Given passage >>
SPL Programming - 10.4 [Association] Join
Let’s continue to see the above order example. After picking out the records with the same order number but different contents in the two files, we want to spell the fields (except the order number) together and compare them. That is to form a data table with twice the number of fields (except the order number).
We usually use the join() function to accomplish this task.
A | B | |
---|---|---|
1 | =T(“data1.xlsx”) | =T(“data2.xlsx”) |
2 | =[A1,B1].merge@i(ID) | =[B1,A1].merge@i(ID) |
3 | =join(A2:a,ID;B2:b,ID) | |
4 | =A3.new(a.ID:ID,a.Company:CompanyA,b.Company:CompanyB,a.Area:AreaA,b.Area:AreaB,a.OrderDate:OrderDateA,b.OrderDate:OrderDateB,a.Amount:AmountA,b.Amount:AmountB, a.Phone:PhoneA, b.Phone:PhoneB) |
The join() function of A3 returns a table sequence with two fields, a and b respectively. It will concatenate the records in A2 and B2 according to the ID field value, that is, fill the A2 record and B2 record with the same ID into field a and field b respectively as a record in the returned table sequence. The value of field a or field b is also a record, which is a bit like the result of a foreign key being switched. After we understand the calculation result of A3, although A4 is long, it is easy to understand.
Unlike merge(), the task of join() is often to make the data table wider, and merge@u will make the data table longer (more records).
A bigger difference from merge()is that the data tables targeted by merge() are generally of the same data structure. While the common scenario of join()is two (or more) data tables with different data structures.
Let’s continue to use the personnel table generated earlier, we now have a personnel table with gender, height and weight, as well as an employee table with nationality and department. We want to make the two tables into a wider table. If the name field of the personnel table is the same as the eid field of the employee table, it means that it is the same person.
Let’s sort out the code used to generate data. We don’t use the department table at the moment, just discard it.
A | B | C | |
---|---|---|---|
1 | =100.sort(rand()) | [HR,R&D,Sales,Marketing,Admin] | [CHN,USA] |
2 | =100.new(A1(#):eid,C1(rand(2)+1):nation,B1(rand(5)+1):dept) | ||
3 | =100.new(string(~):name,if(rand()<0.5,“Male”,“Female”):sex,50+rand(50):weight,1.5+rand(40)/100:height) |
The eid in employee table A2 is disordered.
Let’s finish the task:
A | B | C | |
---|---|---|---|
… | … | ||
4 | =join(A3:P,int(name);A2:E,eid) | ||
5 | =A4.new(P.name,P.sex,P.weight,P.height,E.nation,E.dept) |
Because the name of A3 is a string type, which is different from the eid of A2, it needs to be converted and written as int(name). We can also convert A2 and write A4 as:
=join(A3:P,name;A2:E,string(eid)) .

Brief >> In the SPL join tutorial above, what does the join() function in cell A3 return?

Dataset entries >>
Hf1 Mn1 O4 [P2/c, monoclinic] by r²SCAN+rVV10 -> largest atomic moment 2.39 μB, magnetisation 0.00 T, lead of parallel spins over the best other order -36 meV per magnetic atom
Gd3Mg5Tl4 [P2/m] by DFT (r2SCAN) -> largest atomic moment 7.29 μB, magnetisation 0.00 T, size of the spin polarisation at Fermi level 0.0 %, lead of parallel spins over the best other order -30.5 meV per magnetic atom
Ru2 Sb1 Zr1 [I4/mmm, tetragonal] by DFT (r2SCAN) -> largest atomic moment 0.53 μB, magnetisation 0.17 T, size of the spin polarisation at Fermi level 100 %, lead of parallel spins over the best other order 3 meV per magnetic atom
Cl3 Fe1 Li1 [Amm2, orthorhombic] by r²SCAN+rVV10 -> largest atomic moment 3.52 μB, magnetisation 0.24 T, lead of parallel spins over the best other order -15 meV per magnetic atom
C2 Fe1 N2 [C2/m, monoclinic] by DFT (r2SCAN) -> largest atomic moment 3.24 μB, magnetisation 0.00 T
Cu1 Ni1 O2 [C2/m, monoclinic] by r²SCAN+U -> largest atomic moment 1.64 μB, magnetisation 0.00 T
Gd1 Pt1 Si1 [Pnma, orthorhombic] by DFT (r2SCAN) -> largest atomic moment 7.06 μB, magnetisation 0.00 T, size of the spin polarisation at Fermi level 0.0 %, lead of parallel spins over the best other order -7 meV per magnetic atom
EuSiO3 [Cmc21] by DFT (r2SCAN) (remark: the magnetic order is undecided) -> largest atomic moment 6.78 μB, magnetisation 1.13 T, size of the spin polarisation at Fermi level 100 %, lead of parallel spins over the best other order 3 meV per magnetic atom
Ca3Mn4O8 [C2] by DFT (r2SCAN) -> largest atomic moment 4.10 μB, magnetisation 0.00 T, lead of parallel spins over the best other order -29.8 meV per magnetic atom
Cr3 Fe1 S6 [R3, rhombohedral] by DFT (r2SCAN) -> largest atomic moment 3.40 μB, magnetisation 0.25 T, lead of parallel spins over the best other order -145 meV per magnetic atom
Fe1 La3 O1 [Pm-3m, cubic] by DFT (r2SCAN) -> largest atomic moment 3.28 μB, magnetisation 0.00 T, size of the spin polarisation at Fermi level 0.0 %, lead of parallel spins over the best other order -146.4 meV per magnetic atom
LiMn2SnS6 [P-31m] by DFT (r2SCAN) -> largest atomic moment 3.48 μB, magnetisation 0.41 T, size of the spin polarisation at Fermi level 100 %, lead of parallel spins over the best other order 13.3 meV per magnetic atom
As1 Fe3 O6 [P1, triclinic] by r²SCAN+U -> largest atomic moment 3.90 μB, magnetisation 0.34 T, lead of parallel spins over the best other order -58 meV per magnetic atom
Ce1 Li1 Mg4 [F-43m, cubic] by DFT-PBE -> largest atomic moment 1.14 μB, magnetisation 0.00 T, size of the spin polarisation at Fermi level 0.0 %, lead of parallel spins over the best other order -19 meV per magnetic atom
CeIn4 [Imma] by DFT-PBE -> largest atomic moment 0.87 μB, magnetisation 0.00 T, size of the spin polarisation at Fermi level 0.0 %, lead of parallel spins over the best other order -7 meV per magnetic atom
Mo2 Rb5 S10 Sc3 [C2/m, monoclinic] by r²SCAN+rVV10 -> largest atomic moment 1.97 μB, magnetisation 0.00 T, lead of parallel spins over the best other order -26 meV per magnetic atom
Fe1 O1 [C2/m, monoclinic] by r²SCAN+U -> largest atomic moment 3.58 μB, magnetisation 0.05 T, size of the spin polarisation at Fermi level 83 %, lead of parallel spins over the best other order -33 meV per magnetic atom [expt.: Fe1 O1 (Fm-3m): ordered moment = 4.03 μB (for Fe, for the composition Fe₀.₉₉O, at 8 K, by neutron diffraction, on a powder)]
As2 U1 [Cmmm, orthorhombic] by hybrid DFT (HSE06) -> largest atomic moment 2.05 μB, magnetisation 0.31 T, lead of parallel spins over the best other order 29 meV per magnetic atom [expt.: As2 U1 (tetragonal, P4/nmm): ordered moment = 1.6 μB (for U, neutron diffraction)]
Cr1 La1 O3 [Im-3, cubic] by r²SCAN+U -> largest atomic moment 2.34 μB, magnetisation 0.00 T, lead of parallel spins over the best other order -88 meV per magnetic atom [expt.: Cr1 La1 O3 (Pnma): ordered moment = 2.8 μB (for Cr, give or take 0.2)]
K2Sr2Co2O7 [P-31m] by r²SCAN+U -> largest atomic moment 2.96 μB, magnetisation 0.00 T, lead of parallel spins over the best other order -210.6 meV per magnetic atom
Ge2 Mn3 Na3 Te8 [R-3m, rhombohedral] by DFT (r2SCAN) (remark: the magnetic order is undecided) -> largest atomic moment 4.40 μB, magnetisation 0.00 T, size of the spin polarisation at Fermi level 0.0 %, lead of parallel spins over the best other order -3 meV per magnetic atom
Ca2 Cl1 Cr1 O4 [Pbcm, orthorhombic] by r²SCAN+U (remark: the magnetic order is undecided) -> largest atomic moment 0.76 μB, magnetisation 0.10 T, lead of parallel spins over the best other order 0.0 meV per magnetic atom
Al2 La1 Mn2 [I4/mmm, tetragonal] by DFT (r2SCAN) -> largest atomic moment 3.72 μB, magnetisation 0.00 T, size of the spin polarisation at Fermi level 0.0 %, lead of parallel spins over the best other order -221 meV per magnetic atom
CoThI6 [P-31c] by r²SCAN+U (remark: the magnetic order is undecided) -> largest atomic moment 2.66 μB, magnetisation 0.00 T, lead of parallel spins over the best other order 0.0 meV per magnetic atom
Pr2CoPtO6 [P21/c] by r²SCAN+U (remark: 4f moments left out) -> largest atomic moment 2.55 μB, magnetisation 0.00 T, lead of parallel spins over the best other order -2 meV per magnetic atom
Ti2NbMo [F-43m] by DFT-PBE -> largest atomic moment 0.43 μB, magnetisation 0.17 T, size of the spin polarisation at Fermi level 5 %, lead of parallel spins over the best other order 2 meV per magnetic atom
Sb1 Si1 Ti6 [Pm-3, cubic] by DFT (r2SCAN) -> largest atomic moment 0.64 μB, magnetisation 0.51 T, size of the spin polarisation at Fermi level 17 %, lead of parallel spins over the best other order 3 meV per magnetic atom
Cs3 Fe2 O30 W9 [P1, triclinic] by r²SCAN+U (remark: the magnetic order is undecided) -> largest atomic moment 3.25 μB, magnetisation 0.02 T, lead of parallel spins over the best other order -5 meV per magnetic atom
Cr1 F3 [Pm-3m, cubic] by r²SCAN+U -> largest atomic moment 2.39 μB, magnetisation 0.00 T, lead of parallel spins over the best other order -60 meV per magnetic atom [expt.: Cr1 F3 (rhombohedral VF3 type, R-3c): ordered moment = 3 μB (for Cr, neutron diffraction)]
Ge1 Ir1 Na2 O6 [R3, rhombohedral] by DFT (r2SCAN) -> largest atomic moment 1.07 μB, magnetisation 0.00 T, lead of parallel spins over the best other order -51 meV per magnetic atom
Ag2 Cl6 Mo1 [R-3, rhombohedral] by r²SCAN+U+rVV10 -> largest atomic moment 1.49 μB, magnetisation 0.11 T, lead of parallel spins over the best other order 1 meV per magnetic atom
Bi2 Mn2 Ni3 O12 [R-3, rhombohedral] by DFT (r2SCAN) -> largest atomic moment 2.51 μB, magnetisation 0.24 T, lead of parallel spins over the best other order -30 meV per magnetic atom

Response below >> It returns a table sequence with two fields, a and b.